TOO MUCH: Tracking excess and inequality

TOO MUCH

January 25, 2010 [print_link]

Tracking excess and inequality

harryMitchellARIZ

Free-marketer, avuncular Arizona Rep. Harry Mitchell (D) sees nothing wrong with obscene wealth.

Paul Volcker, the Financial Times believes, has finally come “in from the cold.” Remember Paul Volcker? Right after the 2008 elections, many thoughtful economic analysts hoped the new President Obama would consider Volcker, a former Federal Reserve Board chair, for the top slot at Treasury.

The reason? Volcker had emerged, over recent years, as a principled critic of excess at the top of America’s economic ladder. He had vigorously opposed attacks by wealthy families on the estate tax. In 2008, he blamed the global high-finance meltdown on Wall Street’s wild, unregulated chase after personal fortune.

But the new White House would end up giving Treasury to the Wall Street-friendly Timothy Geithner. The 82-year-old Volcker would be named, instead, to chair the White House’s Economic Recovery Advisory Board – and then ignored.

Until last week. On Thursday, the President, with Volcker at his side, proposed new regulations that directly challenge the source of beaucoup bank riches. Does this White House embrace of Volcker signify a new willingness to confront our richest? We can only hope so. Those richest, says a new Capitol Hill analysis, have never been richer. We have the details in this week’s Too Much.

 

GREED AT A GLANCE

George W. Bush may be history, but support for extending his tax cuts for America’s rich is growing – among Democrats. The Bush tax cuts will all sunset at the end of 2010 unless Congress acts to extend them. And Congress should do just that, says Rep. Gerry Connolly, a Virginia Democrat. A Dow Jones reporter last week found Connolly arguing for the “logic” of “leaving well-enough alone for now, given the fragility of the economic recovery.” Rep. Harry Mitchell, a Democrat from Arizona, is urging President Obama to reject any rate hike on the taxes the wealthy pay on capital gains, dividends, and top-bracket income. Says Mitchell: “We need to retain these tax cuts that encourage investment that stimulates growth and job creation.”

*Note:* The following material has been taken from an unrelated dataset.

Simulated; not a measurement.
{"material": "amorphous SiO₂/largely crystalline HfO₂ with an oxide layer of 75% Li and 25% Ca", "family": "dipole layers between amorphous silica and largely crystalline hafnia", "design": {"dopant": "Li", "codopant": "Ca", "share": 25}, "added_cations_1e14_per_cm2": {"Ca": 1.81, "Li": 5.44}, "method": "Learned potentials made this structure. NEP89 quenched the two films, and PET-MAD relaxed them, and then, with every mass set to 25 u, melted the middle of the stack at 5000 K, held it at 3200 K for 4.5 ps, cooled it to 1400 K in 9 ps and then to 100 K, and relaxed it. r²SCAN at 500 eV (PAW, Γ point, dipole correction) then relaxed it for up to 12 steps, towards 0.12 eV/Å. Atoms tagged 0 stayed where the potentials put them, and those tagged 2 moved as one body. The undoped stacks' and crystalline oxides' values were calculated beforehand in the DFT code, with the same PAW files. A threshold shift is the vacuum step of a blank, which is the same stack with a layer of HfO₂, less this stack's.", "check_against_measurements": "This method missed its check: for six elements, differences between mean shifts were 0.32 V off, where 0.25 was allowed and predicting no change gives 0.44. That supports a large change's direction, and not its size. The other quantities are unchecked. No measured shift was compared for Ca. No measured shift was compared for Li.", "limits": "There is no silicon channel, gate metal or fixed charge, and the layer was put at the interface by hand. The potentials have no explicit long-range electrostatics. PET-MAD's energies favour large dipoles more than r²SCAN's do, so it probably exaggerates differences between layers. The slab's free faces can set its gap. The melt's height is fixed by an assumed volume for each oxide, which the added thickness mostly repeats.", "note": "This is one small glass. Its step scatters from glass to glass by 0.6 to 1.2 V, depending on the layer, so only the mean of many is a prediction. A state's shares are as the DFT code divides it among the atoms, and another division would give other shares.", "zero_of_the_shifts": "The blank only adds HfO₂ to HfO₂, which should shift nothing, yet its vacuum step lies 0.26 ± 0.05 V from that of the stack with no layer, for an unknown cause. So the zero of these shifts is unsure by about that much, and those from the blank were mostly more negative than the measured ones.", "threshold_shift_of_all_cells_V": {"mean": -0.872, "standard_error": 0.086, "cells": 127, "mean_from_the_stack_with_no_layer": -0.613}, "r2SCAN": {"vacuum_step_hafnia_less_silica_eV": 0.202, "slab_gap_eV": 3.593, "highest_filled_state_shares": {"Si": 0.0, "O": 0.94, "Hf": 0.05, "Li": 0.0, "Ca": 0.01}, "lowest_empty_state_shares": {"Si": 0.29, "O": 0.68, "Hf": 0.0, "Li": 0.02, "Ca": 0.01}, "threshold_shift_V": -1.469, "largest_force_left_eV_per_angstrom": 0.066, "dopants": {"Ca": {"effective_coordination_number": 5.59, "oxygen_bond_angstrom": 2.445, "share_of_its_oxygens_on_Si": 0.67, "share_of_its_oxygens_on_Hf": 0.75}, "Li": {"effective_coordination_number": 3.28, "oxygen_bond_angstrom": 1.973, "share_of_its_oxygens_on_Si": 0.79, "share_of_its_oxygens_on_Hf": 0.42}}, "Si_O_Si_bridges": 41, "oxygens_on_one_Si": 14, "O_O_bonds": 0}, "structure_from_the_learned_potentials": {"cell_angstrom": [10.5, 10.5, 27.0], "elements": "Si O Si O O O O O O Si O O Si O O O Si O O O Si O O O Si O O O O O Si O Si Si Si Si Si Si O O O O O Si Si O O O Si O O Si O Si Si O O Si O Si O O O O Si O O O O O Si O O O O Hf O O O O Hf O O Hf O Hf Hf O O O O O Hf O Hf O Hf O Hf Hf Hf O Hf O Hf O Hf O Hf O O Hf O O Hf O Hf O O O O O O Hf Hf Hf Hf O O O O Hf O O O O O O O O O Hf O O Li Ca O Li Li O O O Li Ca Li Li O", "tags": "1101011001111011100000001111101011110001110010010010100110011011100100011222211212221212111121121112121222112221121122111211122112222222111122121111111111111", "positions_angstrom": [[7.935, 3.076, 12.966], [5.292, 8.548, 12.319], [9.562, 9.841, 6.371], [0.407, 4.148, 13.249], [8.583, 8.67, 5.763], [0.759, 1.812, 14.486], [0.442, 6.808, 14.143], [3.155, 3.699, 7.926], [9.185, 4.072, 5.666], [4.793, 4.517, 10.741], [2.558, 0.454, 9.896], [1.463, 8.592, 9.717], [7.769, 7.989, 9.587], [2.905, 9.26, 7.659], [4.093, 8.798, 10.018], [5.657, 3.501, 9.754], [2.783, 9.434, 9.275], [1.441, 1.63, 7.362], [7.373, 2.01, 5.846], [2.531, 6.176, 7.376], [7.741, 3.559, 6.297], [5.068, 5.57, 7.656], [2.299, 7.861, 5.435], [6.284, 1.317, 8.117], [1.204, 7.9, 13.16], [0.043, 0.229, 10.34], [9.261, 8.661, 9.704], [3.9, 3.802, 11.837], [6.77, 9.053, 10.292], [8.574, 0.166, 7.388], [5.474, 8.966, 13.924], [7.752, 3.458, 7.953], [7.388, 5.701, 11.652], [6.863, 2.584, 9.064], [5.595, 1.585, 14.392], [5.324, 9.443, 10.943], [7.122, 0.737, 6.861], [2.515, 6.272, 5.758], [0.587, 4.054, 7.381], [4.222, 8.321, 14.672], [5.163, 0.498, 11.136], [3.749, 5.464, 9.81], [2.121, 0.061, 5.458], [1.067, 1.28, 5.793], [0.311, 2.521, 13.12], [4.037, 5.784, 5.281], [10.129, 0.573, 5.458], [2.415, 6.822, 16.158], [3.575, 5.255, 8.21], [0.416, 9.106, 6.883], [6.655, 2.065, 13.184], [7.108, 8.424, 6.462], [9.26, 2.126, 12.718], [5.492, 5.781, 6.095], [1.964, 9.177, 6.332], [7.827, 6.535, 10.288], [8.146, 6.301, 12.931], [1.657, 3.068, 8.098], [7.347, 8.009, 8.021], [1.283, 1.319, 10.455], [1.343, 1.806, 12.0], [6.373, 9.893, 6.302], [5.738, 5.669, 11.472], [1.217, 2.706, 9.617], [0.117, 9.058, 10.482], [0.985, 2.749, 5.084], [1.237, 5.369, 5.21], [7.779, 1.848, 10.126], [6.233, 7.219, 5.829], [6.572, 4.59, 5.769], [0.334, 4.105, 5.781], [1.296, 9.085, 14.286], [0.191, 8.524, 11.989], [2.352, 8.251, 20.096], [0.589, 3.317, 21.911], [4.101, 7.137, 20.383], [5.846, 5.73, 19.897], [0.508, 6.874, 17.993], [4.219, 1.763, 18.224], [7.605, 0.51, 21.848], [9.442, 5.39, 14.297], [4.097, 3.321, 21.909], [0.595, 0.508, 21.854], [4.094, 1.886, 20.384], [4.253, 10.352, 16.313], [0.601, 7.134, 20.389], [9.109, 0.434, 17.769], [7.592, 3.32, 21.907], [7.513, 1.582, 18.291], [9.365, 1.711, 16.303], [0.646, 4.186, 18.124], [0.578, 1.31, 18.198], [9.343, 4.47, 21.484], [2.439, 7.092, 12.562], [5.827, 5.502, 17.687], [2.339, 0.474, 19.899], [9.334, 5.419, 17.752], [2.369, 4.142, 16.021], [5.72, 0.383, 17.757], [2.342, 4.469, 21.484], [2.647, 0.293, 17.872], [5.844, 3.002, 20.089], [0.614, 7.9, 16.096], [4.093, 5.761, 21.85], [0.59, 1.884, 20.382], [4.107, 8.569, 21.911], [4.09, 3.084, 16.471], [10.015, 4.43, 15.976], [5.846, 4.471, 21.478], [7.6, 8.57, 21.909], [5.851, 8.254, 20.088], [3.92, 8.236, 16.718], [9.129, 6.733, 15.942], [9.344, 5.73, 19.903], [2.32, 5.464, 17.748], [7.757, 4.092, 11.696], [9.354, 9.722, 21.48], [9.354, 8.252, 20.096], [4.019, 4.355, 18.086], [9.622, 9.345, 16.424], [7.602, 4.449, 17.661], [0.605, 8.566, 21.916], [5.405, 4.485, 16.012], [7.648, 8.092, 16.414], [0.644, 2.775, 16.572], [7.596, 1.886, 20.378], [5.853, 9.719, 21.479], [5.803, 7.272, 16.599], [6.921, 8.732, 14.604], [5.848, 0.477, 19.897], [7.592, 5.762, 21.856], [7.6, 7.137, 20.383], [4.097, 0.51, 21.852], [2.342, 2.998, 20.099], [9.349, 0.476, 19.893], [2.337, 5.726, 19.901], [7.349, 9.692, 17.543], [8.084, 3.888, 14.319], [3.942, 6.839, 18.261], [4.174, 2.365, 14.372], [0.595, 5.759, 21.861], [2.352, 9.719, 21.484], [7.795, 6.946, 18.207], [9.343, 3.004, 20.091], [6.835, 1.108, 11.476], [2.794, 0.343, 14.575], [2.388, 1.663, 16.426], [9.97, 0.373, 14.978], [7.647, 2.936, 16.44], [6.092, 1.713, 15.944], [5.22, 0.096, 13.86], [1.91, 9.216, 16.941], [8.815, 0.536, 9.42], [2.65, 5.02, 13.702], [3.86, 7.184, 11.404], [4.192, 1.97, 11.697], [4.235, 9.508, 18.449]]}, "structure_after_r2SCAN": {"cell_angstrom": [10.5, 10.5, 27.0], "elements": "Si O Si O O O O O O Si O O Si O O O Si O O O Si O O O Si O O O O O Si O Si Si Si Si Si Si O O O O O Si Si O O O Si O O Si O Si Si O O Si O Si O O O O Si O O O O O Si O O O O Hf O O O O Hf O O Hf O Hf Hf O O O O O Hf O Hf O Hf O Hf Hf Hf O Hf O Hf O Hf O Hf O O Hf O O Hf O Hf O O O O O O Hf Hf Hf Hf O O O O Hf O O O O O O O O O Hf O O Li Ca O Li Li O O O Li Ca Li Li O", "tags": "1101011001111011100000001111101011110001110010010010100110011011100100011222211212221212111121121112121222112221121122111211122112222222111122121111111111111", "positions_angstrom": [[8.146, 3.008, 12.69], [5.441, 8.414, 12.165], [9.562, 9.841, 6.371], [0.631, 4.124, 13.121], [8.583, 8.67, 5.763], [0.907, 1.743, 14.33], [0.617, 6.749, 13.986], [3.155, 3.699, 7.926], [9.185, 4.072, 5.666], [4.842, 4.521, 10.74], [2.634, 0.449, 9.786], [1.497, 8.591, 9.697], [7.804, 8.082, 9.569], [2.905, 9.26, 7.659], [4.156, 8.774, 9.949], [5.657, 3.485, 9.733], [2.825, 9.413, 9.261], [1.441, 1.63, 7.362], [7.373, 2.01, 5.846], [2.531, 6.176, 7.376], [7.741, 3.559, 6.297], [5.068, 5.57, 7.656], [2.299, 7.861, 5.435], [6.284, 1.317, 8.117], [1.266, 7.924, 13.023], [0.135, 0.258, 10.323], [9.293, 8.763, 9.629], [3.969, 3.9, 11.894], [6.827, 9.213, 10.212], [8.574, 0.166, 7.388], [5.744, 8.748, 13.772], [7.752, 3.458, 7.953], [7.504, 5.687, 11.561], [6.865, 2.578, 9.065], [5.891, 1.415, 14.205], [5.346, 9.452, 10.9], [7.122, 0.737, 6.861], [2.515, 6.272, 5.758], [0.587, 4.054, 7.381], [4.433, 8.177, 14.492], [5.068, 0.464, 11.206], [3.782, 5.459, 9.803], [2.121, 0.061, 5.458], [1.067, 1.28, 5.793], [0.526, 2.505, 12.981], [4.037, 5.784, 5.281], [10.129, 0.573, 5.458], [2.614, 6.626, 15.913], [3.575, 5.255, 8.21], [0.416, 9.106, 6.883], [6.896, 1.975, 12.986], [7.108, 8.424, 6.462], [9.521, 2.142, 12.414], [5.492, 5.781, 6.095], [1.964, 9.177, 6.332], [7.882, 6.632, 10.251], [8.313, 6.22, 12.829], [1.657, 3.068, 8.098], [7.347, 8.009, 8.021], [1.406, 1.309, 10.408], [1.619, 1.766, 11.936], [6.373, 9.893, 6.302], [5.854, 5.649, 11.4], [1.231, 2.709, 9.609], [0.153, 9.092, 10.435], [0.985, 2.749, 5.084], [1.237, 5.369, 5.21], [7.786, 1.822, 10.106], [6.233, 7.219, 5.829], [6.572, 4.59, 5.769], [0.334, 4.105, 5.781], [1.357, 9.093, 14.16], [0.165, 8.511, 11.922], [2.552, 8.068, 19.89], [0.789, 3.135, 21.705], [4.301, 6.955, 20.177], [6.046, 5.548, 19.691], [0.728, 6.692, 17.808], [4.41, 1.593, 18.011], [7.805, 0.328, 21.642], [9.628, 5.276, 14.144], [4.297, 3.139, 21.704], [0.795, 0.326, 21.648], [4.294, 1.704, 20.179], [4.473, 10.192, 16.104], [0.801, 6.952, 20.184], [9.303, 0.255, 17.574], [7.793, 3.138, 21.701], [7.716, 1.416, 18.081], [9.57, 1.501, 16.097], [0.846, 4.011, 17.93], [0.793, 1.132, 17.986], [9.543, 4.288, 21.278], [2.543, 7.236, 12.387], [5.997, 5.325, 17.476], [2.539, 0.291, 19.694], [9.524, 5.224, 17.569], [2.554, 3.969, 15.826], [5.923, 0.229, 17.566], [2.543, 4.287, 21.279], [2.846, 0.134, 17.669], [6.045, 2.819, 19.884], [0.803, 7.735, 15.973], [4.293, 5.579, 21.645], [0.791, 1.701, 20.176], [4.307, 8.387, 21.705], [4.285, 2.921, 16.251], [10.185, 4.242, 15.794], [6.046, 4.289, 21.273], [7.8, 8.388, 21.703], [6.051, 8.071, 19.882], [4.123, 8.071, 16.536], [9.353, 6.557, 15.799], [9.544, 5.548, 19.698], [2.514, 5.275, 17.556], [7.897, 4.088, 11.478], [9.554, 9.54, 21.274], [9.554, 8.069, 19.89], [4.22, 4.152, 17.88], [9.829, 9.147, 16.296], [7.776, 4.284, 17.433], [0.806, 8.384, 21.711], [5.523, 4.38, 15.76], [7.854, 7.899, 16.257], [0.838, 2.592, 16.371], [7.796, 1.704, 20.172], [6.054, 9.537, 21.274], [5.994, 7.108, 16.446], [7.168, 8.355, 14.399], [6.048, 0.295, 19.691], [7.792, 5.58, 21.65], [7.801, 6.954, 20.178], [4.297, 0.328, 21.647], [2.542, 2.816, 19.893], [9.549, 0.294, 19.687], [2.537, 5.543, 19.695], [7.532, 9.546, 17.29], [8.306, 3.777, 14.07], [4.118, 6.651, 18.052], [4.414, 2.073, 14.088], [0.795, 5.576, 21.655], [2.552, 9.537, 21.279], [8.0, 6.768, 18.017], [9.543, 2.822, 19.885], [6.814, 0.983, 11.374], [3.046, 0.164, 14.373], [2.597, 1.48, 16.188], [10.327, 0.12, 14.799], [7.893, 2.709, 16.306], [6.291, 1.627, 15.77], [5.741, -0.122, 13.754], [2.134, 9.021, 16.774], [8.899, 0.566, 9.436], [2.779, 5.224, 13.744], [4.011, 7.154, 11.325], [4.205, 2.079, 12.062], [4.438, 9.342, 18.238]]}, "run_times": ["melt and quench of 2 cells with the learned potential PET-MAD, 64 runs (157 atoms): 1,968 to 5,883 s each on 4 vCPUs (AMD EPYC, Intel Xeon).", "r²SCAN relaxation, 127 runs (157 atoms): 94 to 970 s each on 16 vCPUs (AMD EPYC, Intel Xeon).", "HSE06 single point, 4 runs (157 atoms): 369 to 795 s each on 16 vCPUs (AMD EPYC, Intel Xeon)."]}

If Congressmen Connolly and Mitchell need some evidence for their contention – and conviction – that we can’t afford to tax a single more dollar out of rich people’s pockets, they can find plenty in the luxury game sector. That sector is creating jobs right and left, to meet the booming demand for “sculptural table-tennis tables” that go for $40,000 a pop and hand-crafted chess sets that retail at $55,000. Esquire magazine just hosted a show in Manhattan that featured the jazziest of these “investments” in home entertainment. The biggest buzz-generator of them all: an $80,000 pool table that electronically tracks pool balls as they roll, “revealing a hidden image on the table’s felt.” Today’s young affluent male, says Esquire publisher Stephen Jacoby, “deserves to enjoy himself.”

This year’s Super Bowl, the 44th all-time, will feature a first: a “super fleet of luxury armored limousines.” Some 25 bullet-proof Vault-brand limos will be converging on Miami from a Dallas company that specializes in helping “people of wealth, power, and fame” better face “threats to their personal well-being.” Each new armored limo, says Vault PR chief Wally Lynn, offers “customers a luxurious environment” where they can “relax, have fun, and minimize risk.” Limo armoring first became a lucrative business over a decade ago in Brazil, then the world’s most unequal nation. Over 120 firms are now armoring up vehicles for Brazil’s affluent, and the tab has dropped from $55,000 to just $22,000 an auto . . .

High up in the Alps, the awesomely affluent worry more about snow tires than car armor. “White weeks” – ski holidays at exclusive alpine resorts – have become de rigueur for many of the world’s most financially fortunate. The most exclusive resort for the glitterati: Courchevel 1850 in Three Valleys, France. Property at Courchevel averages about €37,000 per square meter, a price that puts a 1,000-square-foot chalet at just shy of $16 million. If you’re only planning on a daytrip, be forewarned. In Three Valleys, says a new report on Europe’s ten most expensive ski resorts, you won’t find a beer under $6.50 in the entire town . . .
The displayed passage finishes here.